Isolated µModule Power Converter

Properly implemented, galvanic isolation is an effective defense against disturbances in the ground plane often referred to as ground loops, which occur as a result of varying electrical potentials.

Physical limitations require that electrical components on a PCB connect to the ground plane at different physical locations. As a result, pockets of varying electrical potentials are created when each components’ ground plane connection acts in combination with circuit board parasitics. Another significant contributor to the creation of ground loops is conducted EMI created by high current motors, pumps, switching regulators and digital processors with their characteristically fast changes in power demand often in the tens of amperes of current (Figure 1). These ground plane disturbances can result in significant measurement inaccuracies. The ground potential where the measurement sensor is located may not be the same as the ground potential where the ADC converted the analog signal to a digital signal. Thus the resulting digital signal is now skewed by the voltage delta between the two ground potentials. While compensation for the delta could theoretically be added at the signal processor, the magnitude of the ground potential delta changes over time as neighboring loads constantly vary their current consumption. This situation makes compensation a challenging proposition at best. Moreover, isolation offers protection for down-stream devices from potentially damaging supply rail transients or short circuit events.

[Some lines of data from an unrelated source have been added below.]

Relaxed structures from a DFT study of an adlayer of WCp on Si-terminated tetragonal WSi2(112)

They can include metastable forms and reference structures, such as a clean host or a free molecule. Learned potentials proposed many of the starting structures, and made any amorphous part.

A slab (C30H30Si80W38), relaxed in rev-vdW-DF2 with the first 64 atoms held:
178
Lattice="12.8777 0 0 -0.055 12.8776 0 0 0 27.5" pbc="T T F"
Si 3.079 3.092 6
Si 9.518 3.092 6
Si 6.285 6.311 6
Si 12.723 6.311 6
Si 3.051 9.531 6
Si 9.49 9.531 6
Si 6.257 12.75 6
Si 12.696 12.75 6
Si 5.51 2.3 6.67
Si 11.949 2.3 6.67
Si 2.277 5.519 6.67
Si 8.715 5.519 6.67
Si 5.482 8.739 6.67
Si 11.921 8.739 6.67
Si 2.249 11.958 6.67
Si 8.688 11.958 6.67
W 1.479 1.485 7.322
W 7.918 1.485 7.322
W 4.685 4.705 7.322
W 11.123 4.705 7.322
W 1.451 7.924 7.322
W 7.89 7.924 7.322
W 4.657 11.144 7.322
W 11.096 11.144 7.322
Si 3.887 0.671 7.973
Si 10.326 0.671 7.973
Si 0.654 3.89 7.973
Si 7.093 3.89 7.973
Si 3.86 7.109 7.973
Si 10.299 7.109 7.973
Si 0.626 10.329 7.973
Si 7.065 10.329 7.973
Si 3.085 3.098 8.643
Si 9.524 3.098 8.643
Si 6.29 6.317 8.643
Si 12.729 6.317 8.643
Si 3.057 9.537 8.643
Si 9.496 9.537 8.643
Si 6.263 12.756 8.643
Si 12.702 12.756 8.643
W 5.493 2.283 9.294
W 11.932 2.283 9.294
W 2.26 5.503 9.294
W 8.699 5.503 9.294
W 5.465 8.722 9.294
W 11.904 8.722 9.294
W 2.232 11.941 9.294
W 8.671 11.941 9.294
Si 1.462 1.469 9.946
Si 7.901 1.469 9.946
Si 4.668 4.688 9.946
Si 11.107 4.688 9.946
Si 1.435 7.907 9.946
Si 7.874 7.907 9.946
Si 4.64 11.127 9.946
Si 11.079 11.127 9.946
Si 3.893 0.676 10.616
Si 10.332 0.676 10.616
Si 0.66 3.896 10.616
Si 7.099 3.896 10.616
Si 3.866 7.115 10.616
Si 10.304 7.115 10.616
Si 0.632 10.335 10.616
Si 7.071 10.335 10.616
W 3.087 3.088 11.227
W 3.061 9.525 11.228
W 9.512 3.101 11.292
W 6.275 6.311 11.283
W 12.729 6.309 11.303
W 9.482 9.537 11.288
W 6.25 12.75 11.283
W 12.7 12.751 11.314
Si 2.263 11.93 11.845
Si 5.505 2.289 11.947
Si 11.925 2.282 11.881
Si 2.285 5.496 11.852
Si 11.895 8.723 11.87
Si 8.671 5.508 11.971
Si 5.471 8.726 11.955
Si 8.646 11.944 11.964
Si 7.894 1.474 12.628
Si 4.678 4.678 12.614
Si 11.105 4.71 12.619
Si 7.862 7.913 12.626
Si 4.648 11.115 12.627
Si 11.075 11.143 12.622
Si 1.492 1.491 12.66
Si 1.468 7.927 12.666
W 0.685 3.886 13.133
W 0.654 10.325 13.115
W 3.909 0.702 13.152
W 10.335 0.69 13.201
W 7.096 3.909 13.223
W 3.87 7.141 13.166
W 10.303 7.123 13.199
W 7.066 10.347 13.221
Si 3.028 3.021 13.919
Si 12.723 6.311 13.934
Si 2.984 9.476 13.931
Si 9.476 3.096 14.034
Si 9.454 9.518 14.032
Si 12.68 12.726 13.969
Si 6.21 6.26 14.139
Si 6.182 12.694 14.145
Si 11.956 2.402 14.343
Si 2.319 5.567 14.28
Si 11.963 8.803 14.313
Si 2.261 12.058 14.256
Si 5.573 2.365 14.532
Si 8.812 12.008 14.546
Si 8.839 5.588 14.577
Si 5.51 8.836 14.551
W 7.942 1.457 15.207
W 4.51 4.675 15.187
W 11.311 4.728 15.224
W 7.877 7.924 15.201
W 11.273 11.075 15.225
W 4.438 11.161 15.212
H 1.171 10.857 16.041
H 1.079 3.871 16.236
H 0.597 6.553 16.426
H 10.528 1.068 16.5
H 10.451 8.122 16.526
H 9.471 3.547 16.612
H 8.913 10.32 16.613
C 0.246 10.983 16.577
H 0.059 0.336 16.745
C 0.208 4.341 16.671
C 12.817 5.743 16.729
C 9.531 1.32 16.835
C 9.418 8.142 16.843
H 4.749 0.726 16.861
C 8.979 2.627 16.881
C 8.598 9.313 16.86
C 12.48 12.214 16.905
H 2.218 12.643 16.864
C 3.227 5.359 17.04
H 2.284 5.886 17.039
H 4.683 7.047 16.965
H 12.592 8.854 17.022
C 12.313 9.906 17.034
C 3.116 12.042 16.963
C 4.437 12.564 17.029
C 4.508 5.981 17.069
C 8.499 0.4 17.219
H 2.641 3.185 17.202
C 3.412 3.948 17.158
C 5.491 4.95 17.238
C 8.609 7.033 17.242
C 7.307 8.924 17.246
H 2.37 9.923 17.236
C 3.188 10.632 17.184
C 7.634 2.528 17.275
C 4.799 3.698 17.297
C 11.978 3.653 17.251
H 6.56 5.107 17.297
C 11.55 5.913 17.338
C 5.332 11.48 17.319
H 11.908 2.583 17.423
H 6.996 3.371 17.442
H 8.937 6.01 17.378
H 6.491 9.599 17.36
C 4.537 10.293 17.418
H 8.555 12.209 17.368
C 7.324 1.156 17.488
H 5.215 2.719 17.486
C 7.298 7.526 17.485
H 6.401 11.56 17.473
H 11.113 6.852 17.634
C 11.167 10.474 17.648
C 11.265 11.883 17.564
C 11.035 4.633 17.663
H 4.837 9.291 17.7
H 6.402 0.77 17.896
H 6.471 6.969 17.894
H 10.592 12.575 18.047
H 10.128 4.445 18.228
H 10.395 9.935 18.179

A slab (C30H30Si80W38), relaxed in rev-vdW-DF2 with the first 64 atoms held:
178
Lattice="12.8777 0 0 -0.055 12.8776 0 0 0 27.5" pbc="T T F"
Si 3.079 3.092 6
Si 9.518 3.092 6
Si 6.285 6.311 6
Si 12.723 6.311 6
Si 3.051 9.531 6
Si 9.49 9.531 6
Si 6.257 12.75 6
Si 12.696 12.75 6
Si 5.51 2.3 6.67
Si 11.949 2.3 6.67
Si 2.277 5.519 6.67
Si 8.715 5.519 6.67
Si 5.482 8.739 6.67
Si 11.921 8.739 6.67
Si 2.249 11.958 6.67
Si 8.688 11.958 6.67
W 1.479 1.485 7.322
W 7.918 1.485 7.322
W 4.685 4.705 7.322
W 11.123 4.705 7.322
W 1.451 7.924 7.322
W 7.89 7.924 7.322
W 4.657 11.144 7.322
W 11.096 11.144 7.322
Si 3.887 0.671 7.973
Si 10.326 0.671 7.973
Si 0.654 3.89 7.973
Si 7.093 3.89 7.973
Si 3.86 7.109 7.973
Si 10.299 7.109 7.973
Si 0.626 10.329 7.973
Si 7.065 10.329 7.973
Si 3.085 3.098 8.643
Si 9.524 3.098 8.643
Si 6.29 6.317 8.643
Si 12.729 6.317 8.643
Si 3.057 9.537 8.643
Si 9.496 9.537 8.643
Si 6.263 12.756 8.643
Si 12.702 12.756 8.643
W 5.493 2.283 9.294
W 11.932 2.283 9.294
W 2.26 5.503 9.294
W 8.699 5.503 9.294
W 5.465 8.722 9.294
W 11.904 8.722 9.294
W 2.232 11.941 9.294
W 8.671 11.941 9.294
Si 1.462 1.469 9.946
Si 7.901 1.469 9.946
Si 4.668 4.688 9.946
Si 11.107 4.688 9.946
Si 1.435 7.907 9.946
Si 7.874 7.907 9.946
Si 4.64 11.127 9.946
Si 11.079 11.127 9.946
Si 3.893 0.676 10.616
Si 10.332 0.676 10.616
Si 0.66 3.896 10.616
Si 7.099 3.896 10.616
Si 3.866 7.115 10.616
Si 10.304 7.115 10.616
Si 0.632 10.335 10.616
Si 7.071 10.335 10.616
W 9.527 3.085 11.234
W 9.498 9.528 11.232
W 3.072 3.097 11.284
W 6.29 6.311 11.319
W 12.718 6.309 11.283
W 3.049 9.539 11.285
W 12.682 12.747 11.28
W 6.264 12.75 11.294
Si 5.486 2.29 11.872
Si 11.936 2.287 11.94
Si 8.724 5.492 11.852
Si 5.462 8.719 11.89
Si 11.914 8.725 11.942
Si 8.698 11.94 11.851
Si 2.242 5.501 11.973
Si 2.205 11.947 11.95
Si 1.46 1.479 12.6
Si 4.659 4.704 12.628
Si 11.114 4.674 12.626
Si 1.433 7.909 12.613
Si 11.085 11.108 12.648
Si 4.647 11.151 12.598
Si 7.931 1.49 12.68
Si 7.901 7.925 12.665
W 7.12 3.891 13.134
W 10.315 7.135 13.149
W 7.103 10.33 13.141
W 3.9 0.694 13.193
W 10.336 0.699 13.174
W 0.663 3.91 13.216
W 3.87 7.129 13.207
W 0.63 10.343 13.212
Si 9.447 9.453 13.912
Si 6.261 12.759 13.913
Si 9.447 3.034 13.955
Si 6.272 6.3 13.984
Si 3.027 9.531 13.995
Si 3.033 3.086 14.097
Si 12.67 6.253 14.121
Si 12.6 12.662 14.123
Si 5.52 2.382 14.322
Si 8.742 5.584 14.277
Si 8.763 11.973 14.283
Si 5.504 8.844 14.364
Si 11.965 2.398 14.491
Si 11.978 8.797 14.517
Si 2.369 12.026 14.507
Si 2.395 5.586 14.585
W 1.423 1.453 15.142
W 4.827 4.668 15.227
W 10.937 4.729 15.214
W 1.47 7.936 15.185
W 4.813 11.198 15.187
W 10.905 11.05 15.275
H 7.004 0.186 16.345
H 7.518 3.996 16.292
H 7.349 10.342 16.348
H 2.794 10.244 16.46
H 11.065 7.311 16.566
H 4.02 7.857 16.573
C 6.583 4.338 16.715
H 6.744 6.592 16.708
H 8.83 9.342 16.749
C 6.492 10.872 16.723
C 6.26 12.281 16.658
H 8.667 6.154 16.821
C 2.352 9.312 16.773
C 9.618 5.647 16.922
C 6.165 5.691 16.893
C 10.895 6.286 16.872
C 2.999 8.049 16.871
H 8.45 12.082 16.868
H 0.119 12.388 16.926
C 0.175 1.736 17.037
H 11.997 1.944 16.996
H 1.204 3.75 17.018
H 0.269 9.927 17.033
C 9.56 10.118 16.965
C 9.373 11.54 16.963
C 0.718 0.427 17.056
C 2.476 1.897 17.149
C 1.269 2.668 17.073
C 5.522 3.482 17.144
C 0.997 9.143 17.104
C 2.123 0.527 17.152
H 3.48 2.285 17.152
H 5.594 2.401 17.22
C 4.963 12.519 17.175
H 2.721 12.555 17.185
H 4.564 0.615 17.28
C 9.823 4.285 17.307
C 11.883 5.319 17.252
H 0.071 5.472 17.337
C 2.023 7.092 17.303
C 5.36 10.255 17.32
C 4.852 5.663 17.423
C 10.884 9.866 17.393
C 10.594 12.15 17.359
H 10.795 0.337 17.507
H 9.06 3.534 17.483
C 11.207 4.111 17.545
H 2.203 6.045 17.528
C 0.786 7.781 17.453
C 4.44 4.312 17.565
H 11.303 8.89 17.596
H 5.27 9.206 17.579
C 4.421 11.275 17.608
C 11.509 11.109 17.67
H 4.307 6.512 17.799
H 12.751 7.371 17.855
H 11.654 3.25 18.013
H 3.509 4.001 18.024
H 3.49 11.129 18.145
H 12.458 11.227 18.176

A slab (C30H30Si80W38), relaxed in rev-vdW-DF2 with the first 64 atoms held:
178
Lattice="12.8777 0 0 -0.055 12.8776 0 0 0 27.5" pbc="T T F"
Si 3.079 3.092 6
Si 9.518 3.092 6
Si 6.285 6.311 6
Si 12.723 6.311 6
Si 3.051 9.531 6
Si 9.49 9.531 6
Si 6.257 12.75 6
Si 12.696 12.75 6
Si 5.51 2.3 6.67
Si 11.949 2.3 6.67
Si 2.277 5.519 6.67
Si 8.715 5.519 6.67
Si 5.482 8.739 6.67
Si 11.921 8.739 6.67
Si 2.249 11.958 6.67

Galvanic Isolation Applications
Dividing a large control system circuit design into smaller galvanically isolated compartments is a smart strategy to protect components the risks of damage from electrical overstress. The isolation barrier prevents any transfer of electrically charged particles therefore communication between compartments would be performed using other means such as optical, wireless, capacitive or magnetic methods. Any supply rail and/or ground disturbances can easily damage low power 5V or less sensor units comprised of ADCs, amplifiers, voltage references and transducers, which often have a combined power consumption below 1W depending on performance. As a precautionary measure, 500VAC (~710VDC) of galvanic isolation is inserted to protect these devices should a short cause the input supply voltage to exceed the components’ absolute maximum voltage rating. In the event of such a failure, the resulting damage is limited to a small compartment or section of the overall control system. Additionally ground disturbances are also minimized which will be discussed in the next section. The damaged sub-sections may then be stocked or purchased as standard “off-the-shelf” replacement units enabling a complete system recovery in a shorter amount of time with less effort.

The Right Balance of Power
Isolated power converters preserve signal accuracy by creating an electrical barrier between noisy high current and low current sections of the system where a cleaner more stable ground is available. In particular isolated DC/DC converters delivering under 2W provide sufficient power for one or more sensor units consisting of an amplifier, ADC converter, transducer and voltage reference (Figure 2). While isolated compartments consuming more than 2W may start to experience the same ground loop issues which called for galvanic isolation in the first place. Furthermore, as the isolated compartment increases in complexity, the additional wires and PCB traces inside become more susceptible to electrical noise generating sources such as radiated EMI from neighboring electronics. Given a stable ground plane protected by an isolation barrier, more accurate readings can be made by the sensor unit, improving system control. Accuracy may even be improved to the point of permitting system performance upgrades with higher resolution ADCs.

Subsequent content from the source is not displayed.